By Joseph Weno & Cecilia Mojoko*

CameroonPostline.com — They often start in small houses, garages, dilapidating or uncompleted structures as prayer groups. Suddenly, the founders and its foremost converts start using megaphones and other loud sounding gadgets to attract other “souls that need to be saved”.

Many of these “ministries” with some self-styled pastors, prophets, evangelists, bishops and other religious titles emanate from traditional religious denominations. Their mode of worship either angers those who say they want to have their peace or catches the attention of a sinner in search of salvation.
 

Over the years, many of such church houses have mushroomed in many of Cameroon’s major cities and towns, making inroads and luring away faithful of traditional denominations, whose mode of preaching has become insipid and, according to some Christians, boring. The Pentecostal churches are now competing with the so-called main churches and are pushing them to change their ritualistic ways of worship and preaching the Gospel.
 

At the moment, it is unclear how many churches exist in Cameroon (the legal and the illegal) apparently due to the absence of data. But government that has maintained a nonchalant attitude to the exponential growth of churches is now resolute on weeping out those it terms “illegal churches”. Cameroon generally enjoys religious tolerance following the 1990 law on Freedom of Association. Since then, there has been a dramatic increase in the number of religious organisations in the country.
 

Christianity and Islam are the two main religions in Cameroon. According to www.en.wikipedia.org , approximately 70 percent of the population of Cameroon is at least nominally Christian, while 21 percent is at least nominally Moslem. Six percent practice traditional indigenous religious beliefs and the remaining three adhere to Judaism, the Bahai faith, or are persons who do not associate themselves with any particular religious movement.
 

According to the same source, the Christian population is divided between Roman Catholics (38.4 percent of the total population), Protestants 26.3 percent and other Christian denominations (Including Jehovah Witnesses 4 percent). Buea, capital of the Southwest Region, for instance, is host to a score of Pentecostal churches among them Full Gospel, The Apostolic Church, Deeper life, Winners’ Chapel, Christ Embassy, Fullness of the Spirit ,Arm of the Lord Church, The Redeemed Christian Church and The True Church Of God.

There is even a case in the Santa Barbara, Wokoko neighbourhood where three different churches are located on the same building. In a meeting of the Association of priests of the Ecclesiastical Province of Bamenda, that took place recently in Ombe, the Association President, Rev. Fr John Ambe, reiterated that many Catholic Christians are abandoning the faith for Pentecostal churches.
 

Meanwhile, the Parish Priest of St Peter and Paul University Parish in Molyko, Rev. Fr. Celestine Diang, told The Post that gullible Christians are deceived by some churches that claim to offer very easy solutions, which actually are not possible. According to him, many of such churches preach that “The cross is not my portion”, which is contrary to the words of Jesus Christ.
 

Pentecostal churches on their part maintain that all they preach and do is Biblical. They also hold that, all who oppose and criticise them are merely persecutors whom the Bible foretells. A pastor in Molyko- Buea, who preferred anonymity, said his church, Fullness of The Spirit, preaches the truth, and that he is aware there will always be fights against the truth, as it were in the days of Jesus.

— Work instruction —
Please answer this from the article on churches in Cameroon above: in which neighborhood are three different churches located on the same building?

— Information shown —

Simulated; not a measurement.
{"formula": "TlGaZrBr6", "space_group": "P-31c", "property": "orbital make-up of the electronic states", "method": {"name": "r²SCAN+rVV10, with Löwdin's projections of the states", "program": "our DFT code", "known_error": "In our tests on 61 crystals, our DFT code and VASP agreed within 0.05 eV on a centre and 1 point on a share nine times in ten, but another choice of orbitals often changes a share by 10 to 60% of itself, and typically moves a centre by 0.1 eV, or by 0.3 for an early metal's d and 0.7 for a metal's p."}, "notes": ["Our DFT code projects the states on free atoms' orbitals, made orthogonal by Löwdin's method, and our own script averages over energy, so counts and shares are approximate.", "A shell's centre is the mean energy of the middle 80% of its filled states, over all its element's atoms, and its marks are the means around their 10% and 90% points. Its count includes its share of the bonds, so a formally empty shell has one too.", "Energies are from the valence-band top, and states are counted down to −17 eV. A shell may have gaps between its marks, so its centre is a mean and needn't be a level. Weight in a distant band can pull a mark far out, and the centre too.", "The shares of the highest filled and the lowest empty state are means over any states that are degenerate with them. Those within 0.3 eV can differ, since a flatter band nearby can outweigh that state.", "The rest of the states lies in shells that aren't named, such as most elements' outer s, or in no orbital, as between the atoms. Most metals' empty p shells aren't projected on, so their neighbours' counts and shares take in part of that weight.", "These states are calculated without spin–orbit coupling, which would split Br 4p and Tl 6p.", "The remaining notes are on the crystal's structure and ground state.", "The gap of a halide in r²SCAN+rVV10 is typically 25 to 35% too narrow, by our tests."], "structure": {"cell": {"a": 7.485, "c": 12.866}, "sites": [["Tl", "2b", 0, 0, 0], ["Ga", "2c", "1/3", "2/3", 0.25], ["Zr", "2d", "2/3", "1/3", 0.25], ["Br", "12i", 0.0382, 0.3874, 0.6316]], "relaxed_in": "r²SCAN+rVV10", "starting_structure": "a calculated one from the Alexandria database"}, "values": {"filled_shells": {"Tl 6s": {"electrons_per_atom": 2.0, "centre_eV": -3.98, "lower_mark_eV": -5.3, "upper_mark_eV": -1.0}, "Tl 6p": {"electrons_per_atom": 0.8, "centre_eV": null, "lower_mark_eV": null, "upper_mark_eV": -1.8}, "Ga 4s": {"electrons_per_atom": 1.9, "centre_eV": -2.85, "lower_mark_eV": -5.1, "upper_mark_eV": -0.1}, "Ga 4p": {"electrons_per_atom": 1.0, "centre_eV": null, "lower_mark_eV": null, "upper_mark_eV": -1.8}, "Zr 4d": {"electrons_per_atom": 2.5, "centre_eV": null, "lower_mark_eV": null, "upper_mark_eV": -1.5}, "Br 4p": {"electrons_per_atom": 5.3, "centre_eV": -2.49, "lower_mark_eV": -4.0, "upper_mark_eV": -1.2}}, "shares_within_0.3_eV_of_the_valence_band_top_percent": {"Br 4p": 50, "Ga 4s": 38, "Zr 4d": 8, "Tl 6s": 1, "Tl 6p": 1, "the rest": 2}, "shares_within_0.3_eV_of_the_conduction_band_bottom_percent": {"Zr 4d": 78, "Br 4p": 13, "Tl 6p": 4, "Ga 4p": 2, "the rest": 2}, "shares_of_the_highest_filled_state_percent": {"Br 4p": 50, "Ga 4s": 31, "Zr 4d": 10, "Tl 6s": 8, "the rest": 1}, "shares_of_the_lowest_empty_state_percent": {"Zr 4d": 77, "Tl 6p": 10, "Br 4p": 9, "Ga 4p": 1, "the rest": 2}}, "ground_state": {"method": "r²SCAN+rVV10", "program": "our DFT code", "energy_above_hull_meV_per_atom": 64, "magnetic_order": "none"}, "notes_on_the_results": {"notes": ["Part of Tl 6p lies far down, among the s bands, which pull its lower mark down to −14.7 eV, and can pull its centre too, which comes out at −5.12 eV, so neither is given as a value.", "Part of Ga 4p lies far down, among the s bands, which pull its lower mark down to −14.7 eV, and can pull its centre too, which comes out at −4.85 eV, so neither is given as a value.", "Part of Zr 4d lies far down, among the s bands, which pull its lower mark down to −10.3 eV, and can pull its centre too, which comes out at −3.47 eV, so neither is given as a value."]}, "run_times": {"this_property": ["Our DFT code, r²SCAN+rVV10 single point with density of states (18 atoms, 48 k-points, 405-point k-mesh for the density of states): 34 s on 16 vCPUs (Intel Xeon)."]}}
* * *
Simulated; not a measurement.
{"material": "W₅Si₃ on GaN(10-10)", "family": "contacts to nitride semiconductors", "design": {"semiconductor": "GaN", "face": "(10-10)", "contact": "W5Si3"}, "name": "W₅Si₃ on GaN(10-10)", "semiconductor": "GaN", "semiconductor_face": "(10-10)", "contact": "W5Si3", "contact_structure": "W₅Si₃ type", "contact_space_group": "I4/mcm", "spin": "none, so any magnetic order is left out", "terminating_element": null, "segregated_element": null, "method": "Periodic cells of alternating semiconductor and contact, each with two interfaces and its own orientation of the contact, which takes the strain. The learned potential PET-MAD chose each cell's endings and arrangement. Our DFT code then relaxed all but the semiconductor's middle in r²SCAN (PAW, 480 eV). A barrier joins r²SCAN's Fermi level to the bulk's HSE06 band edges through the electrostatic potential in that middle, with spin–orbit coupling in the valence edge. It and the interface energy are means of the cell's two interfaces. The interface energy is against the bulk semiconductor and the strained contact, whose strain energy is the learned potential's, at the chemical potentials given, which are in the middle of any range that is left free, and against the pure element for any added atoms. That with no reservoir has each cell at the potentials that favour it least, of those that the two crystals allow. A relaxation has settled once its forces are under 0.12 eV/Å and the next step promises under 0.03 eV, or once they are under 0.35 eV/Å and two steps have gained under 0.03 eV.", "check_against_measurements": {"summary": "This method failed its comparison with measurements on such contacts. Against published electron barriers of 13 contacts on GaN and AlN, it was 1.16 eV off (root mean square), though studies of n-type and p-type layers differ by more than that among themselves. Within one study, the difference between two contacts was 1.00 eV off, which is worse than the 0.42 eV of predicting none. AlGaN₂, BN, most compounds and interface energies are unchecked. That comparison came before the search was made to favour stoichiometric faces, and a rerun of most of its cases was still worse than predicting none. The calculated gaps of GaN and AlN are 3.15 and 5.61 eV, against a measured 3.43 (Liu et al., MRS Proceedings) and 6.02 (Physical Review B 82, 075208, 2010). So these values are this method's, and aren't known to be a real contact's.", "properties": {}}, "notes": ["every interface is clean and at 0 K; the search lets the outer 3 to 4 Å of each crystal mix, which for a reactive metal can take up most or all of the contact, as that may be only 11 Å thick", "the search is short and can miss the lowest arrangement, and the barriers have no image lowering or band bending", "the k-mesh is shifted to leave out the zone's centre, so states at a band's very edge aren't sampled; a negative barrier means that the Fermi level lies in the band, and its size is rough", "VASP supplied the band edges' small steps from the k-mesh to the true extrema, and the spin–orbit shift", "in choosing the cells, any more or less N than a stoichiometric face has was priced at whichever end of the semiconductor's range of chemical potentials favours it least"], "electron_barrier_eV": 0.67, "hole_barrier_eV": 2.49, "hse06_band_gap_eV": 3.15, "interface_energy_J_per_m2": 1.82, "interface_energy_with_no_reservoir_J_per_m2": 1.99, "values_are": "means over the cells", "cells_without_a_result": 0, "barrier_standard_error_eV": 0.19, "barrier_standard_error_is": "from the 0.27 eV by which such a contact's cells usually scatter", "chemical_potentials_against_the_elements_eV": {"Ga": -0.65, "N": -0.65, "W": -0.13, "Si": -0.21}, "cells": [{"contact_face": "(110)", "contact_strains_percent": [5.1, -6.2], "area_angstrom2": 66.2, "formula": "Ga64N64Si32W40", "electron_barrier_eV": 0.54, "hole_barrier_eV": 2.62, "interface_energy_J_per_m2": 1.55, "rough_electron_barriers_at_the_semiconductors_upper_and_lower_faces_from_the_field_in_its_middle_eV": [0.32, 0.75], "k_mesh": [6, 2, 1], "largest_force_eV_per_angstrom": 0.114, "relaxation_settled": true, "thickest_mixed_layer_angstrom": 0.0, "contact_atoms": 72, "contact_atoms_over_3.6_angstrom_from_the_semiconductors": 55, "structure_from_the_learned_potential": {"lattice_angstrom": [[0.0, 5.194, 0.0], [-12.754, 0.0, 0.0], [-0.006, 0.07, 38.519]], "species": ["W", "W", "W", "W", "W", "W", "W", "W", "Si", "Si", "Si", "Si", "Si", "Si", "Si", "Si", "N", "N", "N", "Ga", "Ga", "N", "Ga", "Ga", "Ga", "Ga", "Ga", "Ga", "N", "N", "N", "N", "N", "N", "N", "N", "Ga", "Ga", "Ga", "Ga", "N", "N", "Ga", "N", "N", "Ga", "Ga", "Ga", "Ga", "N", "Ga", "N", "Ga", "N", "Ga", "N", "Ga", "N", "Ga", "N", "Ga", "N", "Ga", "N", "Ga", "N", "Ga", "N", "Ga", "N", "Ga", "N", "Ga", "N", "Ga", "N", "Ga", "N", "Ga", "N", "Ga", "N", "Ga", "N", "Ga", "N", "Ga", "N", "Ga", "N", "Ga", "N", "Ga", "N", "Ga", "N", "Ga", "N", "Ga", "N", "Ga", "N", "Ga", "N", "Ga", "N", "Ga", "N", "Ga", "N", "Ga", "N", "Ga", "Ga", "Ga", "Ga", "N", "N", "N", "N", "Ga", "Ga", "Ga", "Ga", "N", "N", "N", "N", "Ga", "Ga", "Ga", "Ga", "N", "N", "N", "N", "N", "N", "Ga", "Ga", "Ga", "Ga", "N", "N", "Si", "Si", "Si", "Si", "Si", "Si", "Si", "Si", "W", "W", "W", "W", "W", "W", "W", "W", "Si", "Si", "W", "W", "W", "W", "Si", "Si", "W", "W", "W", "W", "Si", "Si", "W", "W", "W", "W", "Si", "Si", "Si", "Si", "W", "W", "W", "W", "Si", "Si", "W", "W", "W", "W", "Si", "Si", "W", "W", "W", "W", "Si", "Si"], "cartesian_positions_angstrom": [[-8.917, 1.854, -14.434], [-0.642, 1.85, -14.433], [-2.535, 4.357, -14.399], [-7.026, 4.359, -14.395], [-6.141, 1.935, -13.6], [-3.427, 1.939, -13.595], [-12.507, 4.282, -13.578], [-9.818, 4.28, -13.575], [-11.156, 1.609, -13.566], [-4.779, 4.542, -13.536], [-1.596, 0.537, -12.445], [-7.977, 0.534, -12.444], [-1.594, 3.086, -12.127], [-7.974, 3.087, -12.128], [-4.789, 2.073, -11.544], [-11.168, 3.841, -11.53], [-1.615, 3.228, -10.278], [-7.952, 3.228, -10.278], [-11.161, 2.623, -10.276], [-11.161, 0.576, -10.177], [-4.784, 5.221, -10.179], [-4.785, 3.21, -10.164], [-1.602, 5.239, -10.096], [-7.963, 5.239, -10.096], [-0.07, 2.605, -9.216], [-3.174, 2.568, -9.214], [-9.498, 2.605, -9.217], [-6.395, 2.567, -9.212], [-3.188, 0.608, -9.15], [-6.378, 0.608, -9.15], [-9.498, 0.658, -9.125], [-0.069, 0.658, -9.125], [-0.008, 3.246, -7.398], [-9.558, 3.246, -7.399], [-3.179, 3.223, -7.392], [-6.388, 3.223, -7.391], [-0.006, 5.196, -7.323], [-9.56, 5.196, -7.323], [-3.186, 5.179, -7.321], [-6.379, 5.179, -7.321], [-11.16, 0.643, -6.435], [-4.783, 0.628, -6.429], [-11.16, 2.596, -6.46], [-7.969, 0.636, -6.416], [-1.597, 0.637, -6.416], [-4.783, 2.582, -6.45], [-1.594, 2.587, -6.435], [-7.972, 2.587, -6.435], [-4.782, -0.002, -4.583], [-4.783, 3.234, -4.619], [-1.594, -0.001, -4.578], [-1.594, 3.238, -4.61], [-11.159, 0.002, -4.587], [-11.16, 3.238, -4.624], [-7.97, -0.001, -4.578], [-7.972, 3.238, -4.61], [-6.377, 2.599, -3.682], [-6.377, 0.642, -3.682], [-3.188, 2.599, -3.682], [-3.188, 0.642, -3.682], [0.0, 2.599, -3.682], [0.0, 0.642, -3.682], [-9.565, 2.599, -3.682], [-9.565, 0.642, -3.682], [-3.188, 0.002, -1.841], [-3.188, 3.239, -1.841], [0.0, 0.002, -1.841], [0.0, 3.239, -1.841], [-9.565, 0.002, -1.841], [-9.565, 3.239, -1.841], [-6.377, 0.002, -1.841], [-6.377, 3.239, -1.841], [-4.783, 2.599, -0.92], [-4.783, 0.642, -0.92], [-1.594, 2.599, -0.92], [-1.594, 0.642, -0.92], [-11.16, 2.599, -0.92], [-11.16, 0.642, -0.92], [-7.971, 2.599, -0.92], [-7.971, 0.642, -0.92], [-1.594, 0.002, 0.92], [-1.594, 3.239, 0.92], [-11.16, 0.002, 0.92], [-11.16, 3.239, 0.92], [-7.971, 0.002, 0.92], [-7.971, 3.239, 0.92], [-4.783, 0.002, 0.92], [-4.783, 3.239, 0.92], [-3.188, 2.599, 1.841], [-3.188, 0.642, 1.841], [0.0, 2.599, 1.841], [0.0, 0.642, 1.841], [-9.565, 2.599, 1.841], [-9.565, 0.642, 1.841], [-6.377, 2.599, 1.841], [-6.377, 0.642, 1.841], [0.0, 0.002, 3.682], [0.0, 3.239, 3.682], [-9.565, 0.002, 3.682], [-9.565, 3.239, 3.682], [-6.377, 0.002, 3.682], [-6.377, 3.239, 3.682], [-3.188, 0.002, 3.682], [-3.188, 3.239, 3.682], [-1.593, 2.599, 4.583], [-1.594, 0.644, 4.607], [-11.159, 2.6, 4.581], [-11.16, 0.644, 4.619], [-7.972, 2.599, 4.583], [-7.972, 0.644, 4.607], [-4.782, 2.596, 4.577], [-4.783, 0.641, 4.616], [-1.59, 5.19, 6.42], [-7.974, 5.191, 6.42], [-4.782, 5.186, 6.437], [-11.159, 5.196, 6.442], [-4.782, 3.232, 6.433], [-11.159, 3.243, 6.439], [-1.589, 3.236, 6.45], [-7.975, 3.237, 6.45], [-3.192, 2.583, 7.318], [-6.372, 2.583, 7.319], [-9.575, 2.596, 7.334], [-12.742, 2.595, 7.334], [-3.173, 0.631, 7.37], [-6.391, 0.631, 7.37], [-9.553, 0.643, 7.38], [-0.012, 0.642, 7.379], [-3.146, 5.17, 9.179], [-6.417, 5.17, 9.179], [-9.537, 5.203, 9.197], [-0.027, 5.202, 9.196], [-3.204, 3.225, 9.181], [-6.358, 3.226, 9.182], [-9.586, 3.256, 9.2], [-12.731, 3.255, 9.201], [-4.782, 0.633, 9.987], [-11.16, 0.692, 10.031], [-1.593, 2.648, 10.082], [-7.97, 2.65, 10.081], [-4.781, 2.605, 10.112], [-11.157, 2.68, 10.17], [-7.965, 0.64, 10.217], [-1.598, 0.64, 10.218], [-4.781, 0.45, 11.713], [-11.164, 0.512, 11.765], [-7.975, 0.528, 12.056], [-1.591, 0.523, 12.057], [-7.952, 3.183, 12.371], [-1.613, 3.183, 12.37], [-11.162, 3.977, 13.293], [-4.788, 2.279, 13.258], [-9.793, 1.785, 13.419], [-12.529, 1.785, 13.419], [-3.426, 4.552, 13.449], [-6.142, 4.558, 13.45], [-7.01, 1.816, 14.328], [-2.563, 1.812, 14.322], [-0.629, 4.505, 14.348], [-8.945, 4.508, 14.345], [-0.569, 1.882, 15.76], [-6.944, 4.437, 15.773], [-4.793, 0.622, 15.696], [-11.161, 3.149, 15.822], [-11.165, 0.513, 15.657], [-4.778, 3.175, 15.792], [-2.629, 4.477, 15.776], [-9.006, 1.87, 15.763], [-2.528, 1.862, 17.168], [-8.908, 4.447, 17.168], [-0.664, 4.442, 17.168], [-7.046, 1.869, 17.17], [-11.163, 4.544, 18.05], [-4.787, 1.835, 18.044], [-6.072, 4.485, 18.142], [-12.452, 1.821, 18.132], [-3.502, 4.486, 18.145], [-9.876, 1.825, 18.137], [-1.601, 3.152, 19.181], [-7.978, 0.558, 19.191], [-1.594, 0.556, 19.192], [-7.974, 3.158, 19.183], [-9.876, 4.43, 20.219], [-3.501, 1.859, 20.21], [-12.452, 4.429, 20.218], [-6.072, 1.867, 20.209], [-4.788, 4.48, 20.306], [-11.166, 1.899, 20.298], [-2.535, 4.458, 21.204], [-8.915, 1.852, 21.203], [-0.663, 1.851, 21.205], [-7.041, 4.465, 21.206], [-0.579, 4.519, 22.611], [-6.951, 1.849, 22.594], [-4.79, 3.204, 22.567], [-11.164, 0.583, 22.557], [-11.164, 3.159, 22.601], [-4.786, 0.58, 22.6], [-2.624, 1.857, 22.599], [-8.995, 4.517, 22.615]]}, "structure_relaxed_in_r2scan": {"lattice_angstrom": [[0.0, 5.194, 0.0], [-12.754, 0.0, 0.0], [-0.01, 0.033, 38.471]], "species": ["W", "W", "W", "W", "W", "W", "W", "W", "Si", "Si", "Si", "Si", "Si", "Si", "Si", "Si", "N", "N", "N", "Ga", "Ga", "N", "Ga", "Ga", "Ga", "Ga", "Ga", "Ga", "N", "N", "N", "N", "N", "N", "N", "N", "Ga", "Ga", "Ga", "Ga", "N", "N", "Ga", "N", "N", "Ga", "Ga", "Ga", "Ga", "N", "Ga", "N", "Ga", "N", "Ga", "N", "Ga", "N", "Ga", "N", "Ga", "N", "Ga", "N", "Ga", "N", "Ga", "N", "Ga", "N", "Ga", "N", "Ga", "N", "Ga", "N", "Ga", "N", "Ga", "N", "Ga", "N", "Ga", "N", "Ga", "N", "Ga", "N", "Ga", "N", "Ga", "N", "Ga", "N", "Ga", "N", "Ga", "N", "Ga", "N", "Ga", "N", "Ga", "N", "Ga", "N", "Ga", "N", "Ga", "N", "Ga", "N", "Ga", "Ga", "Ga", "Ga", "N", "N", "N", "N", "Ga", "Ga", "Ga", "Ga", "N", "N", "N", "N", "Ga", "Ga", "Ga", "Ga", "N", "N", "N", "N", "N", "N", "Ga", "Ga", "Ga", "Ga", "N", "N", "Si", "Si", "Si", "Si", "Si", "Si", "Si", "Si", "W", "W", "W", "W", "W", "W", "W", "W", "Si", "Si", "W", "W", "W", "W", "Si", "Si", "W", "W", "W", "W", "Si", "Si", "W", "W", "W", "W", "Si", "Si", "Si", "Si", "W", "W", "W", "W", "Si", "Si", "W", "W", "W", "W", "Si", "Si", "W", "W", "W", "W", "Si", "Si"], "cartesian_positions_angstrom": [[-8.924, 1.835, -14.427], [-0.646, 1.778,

— Solved problem —
The Santa Barbara, Wokoko neighbourhood.